Netflix's One Piece Season 3 Is Avoiding House Of The Dragon's Biggest Problem
We already knew Netflix's live-action TV adaptation of Eiichiro Oda's "One Piece" manga would get a third season and adapt the popular Alabasta arc. Now, however, we know season 3 will arrive much sooner than expected.
Netflix has announced that "One Piece: The Battle of Alabasta" will debut in 2027, a mere year after season 2, "Into the Grand Line," premiered. As the title suggests, the show's third season will focus on Monkey D. Luffy (Iñaki Godoy) and the Straw Hat Crew attempting to help Princess Vivi (Charithra Chandran) stop a war that threatens to destroy the desert kingdom of Alabasta. But before they do, they will have to defeat the rest of Baroque Works, including their sinister and ruthless leader, Sir Crocodile (Joe Manganiello.)
This is incredibly exciting news, as it means the wait for "One Piece" season 3 will be half of that between seasons 1 and 2. It's also impressive considering the series is only expanding in scope with each season, introducing more factions, characters, and locations.

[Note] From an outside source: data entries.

Simulation summary

RbSO2H (#12) was studied in r2SCAN meta-GGA, where its lattice parameter a equals 10.31 Å, its unit-cell edge length b equals 5.940 Å and its c-axis lattice parameter equals 11.88 Å.
K4MnBr6 (R-3c) was studied in r2SCAN meta-GGA, where its lattice parameter a equals 12.65 Å and its c-axis lattice parameter equals 15.61 Å. In experiments on it, a = 12.68, c = 15.53 Å (K4CdCl6 type, X-ray powder diffraction).
Within r2SCAN meta-GGA, ScPdCuSn intermetallic (#216) is found to have a lattice parameter a of 6.464 Å.
Zr-site Hf (next to 12 Zn and 4 Zr) in ScZr3Zn8 intermetallic (#156) (sublattice concentration 1/9) was studied in r2SCAN meta-GGA, where its lattice parameter a equals 5.223 Å, its c-axis lattice parameter equals 8.352 Å, its doped-site bond distance d_avg, averaged over the 16 nearest neighbours equals 3.062 Å and its ΔV_atom/V_atom equals -0.211 %.
C-site Ni in CuBC4N4 (#215) (sublattice concentration 1/16) was studied in HSE06 hybrid DFT, where its lattice parameter a equals 5.445 Å, its mean shortest interatomic distance from the doping site equals 1.617 Å and its ΔV_atom/V_atom equals 0.234 %.
Within r2SCAN meta-GGA, GaBNP (#156) is found to have a lattice parameter a of 3.188 Å and a c-axis lattice parameter of 5.357 Å.
Sr-site Hf (next to 3 Au and 4 Cu) in Sr2AuCu intermetallic (#11) (sublattice concentration 1/16) was studied in r2SCAN meta-GGA, where its lattice parameter a equals 6.107 Å, its unit-cell edge length b equals 4.521 Å, its c-axis lattice parameter equals 8.642 Å, its doped-site bond distance d_avg, averaged over the 7 nearest neighbours equals 2.919 Å and its ΔV_atom/V_atom equals -3.271 %.
Within r2SCAN meta-GGA, Sc-site Al (site 3 of 3) in scandium indium nitride (Sc5InN6) (#10) (sublattice concentration 1/10) is found to have a lattice parameter a of 5.528 Å, a unit-cell edge length b of 3.195 Å, a c-axis lattice parameter of 7.766 Å, a doped-site bond distance d_avg, averaged over the 6 nearest neighbours of 2.174 Å and a ΔV_atom/V_atom of -2.090 %.
Ba-site Sr (14-fold site) in barium magnesium silicide (Ba2Mg3Si4) (#2) (sublattice concentration 1/8) was studied in r2SCAN meta-GGA, where its lattice parameter a equals 4.618 Å, its unit-cell edge length b equals 6.455 Å, its c-axis lattice parameter equals 15.64 Å, its doped-site bond distance d_avg, averaged over the 14 nearest neighbours equals 3.515 Å and its ΔV_atom/V_atom equals -0.789 %.
hafnium titanium oxide (Hf2TiO6) (#136) was studied in r2SCAN meta-GGA, where its lattice parameter a equals 4.756 Å and its c-axis lattice parameter equals 9.400 Å.
tantalum tungsten nitride (TaW3N4) (#25) was studied in r2SCAN meta-GGA, where its lattice parameter a equals 2.873 Å, its unit-cell edge length b equals 2.884 Å and its c-axis lattice parameter equals 9.963 Å.
Within r2SCAN meta-GGA, Ga2Al2PAs3 (#42) is found to have a lattice parameter a of 7.951 Å, a unit-cell edge length b of 7.956 Å and a c-axis lattice parameter of 11.22 Å.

Most of all, this comes as a relief in the era of extremely long waits between seasons of streaming shows. To be sure, having to wait more than a year between seasons is one of the worst things about modern television. Likewise, the longer a new season takes to premiere, the more it tends to hurt the series.
Think of "Stranger Things" taking so long to wrap up that its main stars had become adults by the time its finale arrived. Similarly, "House of the Dragon" has killed its momentum with its prolonged breaks between seasons, and it's become the show's biggest problem by far. By delivering a fresh story every year, though, "One Piece" will avoid falling into the same trap as HBO's costly "Game of Thrones" spin-off.
One Piece is becoming the next big fantasy TV franchise
There's been a lot of talk about the next big fantasy TV franchise ever since "Game of Thrones" ended. We've seen small screen adaptations of popular book series come and go without making much of an impact, like "Wheel of Time" and "Shadow and Bone." We've even seen HBO expand its George R. R. Martin adaptations into a proper shared universe, only to fumble things with a mediocre second season of "House of the Dragon" and an extremely long wait between its seasons. Even Prime Video's "The Lord of the Rings: The Rings of Power" has struggled to make waves the way the previous "Lord of the Rings" movies did (and I say that as a fan).
That makes it all the more incredible that "One Piece" has become such a success. It is, after all, a live-action adaptation of a manga/anime, which historically haven't been very well received. Not only that, but Eiichiro Oda's source material is also quite difficult to translate into live-action, seeing as it features everything from giant whales with tragic backstories (read: Laboon) to talking reindeer doctors, giants, and ridiculous powers like the ability to turn oneself into a jacket. "One Piece" is an epic journey set in a vast world, that's for sure, but it's still deeply silly and cartoony — not exactly qualities often found in prestige TV shows.
Again, that makes the series' popularity surprising but welcome. The setting of "One Piece" is huge, with countless side characters, a mythology spanning millennia, and a main storyline long enough to sustain decades of live-action TV. The question now is: Just how far will Netflix's adaptation go?
To reiterate, "One Piece: The Battle of Alabasta" will set sail in 2027.